Total retail sales in the US are approximately $5 trillion. Although internet retail accounted for only 9.7% of sales in the second quarter of 2018, shopping online continues to grow. Internet Retailer Research reports 60% of consumers plan to spend more than half of their holiday shopping online.

Kook says his clients are looking for investments in asset classes which will remain relatively unaffected by internet sales. “They are buying these types of properties with good tenants in long-term leases in good locations across the country. I closed just this year properties in FL, TX, NJ, MA, IL and VA. We can go on and on,” he comments.

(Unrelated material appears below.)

{"formula": "Ir₄PtAl₅", "sg": "P4/mmm", "xc": "PET-OMAD-S (machine-learned potential)", "remark": "doubtful: it relaxed to a cell whose proportions differ from the given one's by over 8%", "elastic tensor component C44 [GPa]": 121.4, "Poisson's ratio (Voigt–Reuss–Hill average)": 0.326, "speed of sound (longitudinal, polycrystalline) [km s⁻¹]": 4.983, "shear sound speed (polycrystalline) [km s⁻¹]": 2.531, "Debye temperature (elastic) [K]": 354.4}
{"formula": "YRuPdSi₂", "sg": "I4̄m2", "xc": "HSE06", "density of states N(E) averaged over approximately EF ± 0.4 eV [states/eV per atom]": 0.302}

His New York clients selling property located in the state would face heavy tax consequences, especially with the federal tax reform that went into effect in December 2017. Thus, people are using the section 1031, like-kind exchanges, to defer federal taxes on capital gains.

In these kinds of deals, Kook advises people to consult a professional as early as possible noting that section 1031 transactions can be complex. “You want to have as much information as possible before going into it.”

Triple net property investments appeal to people who, for example, owned a multifamily building but no longer want to manage property and want to do other things, says Kook. With triple net leases, in addition to rent and utilities, the tenant pays for real estate taxes, property insurance and maintenance. Many of his customers are buying property outside the state because it’s hard to find triple net property in New York.

On Wednesday, the Federal Reserve announced it will raise short-term interest rates and plans to increase them two more times in 2019. As a final caution, Kook says with interest rates rising, with NNN lease investments to keep an eye on cap rates.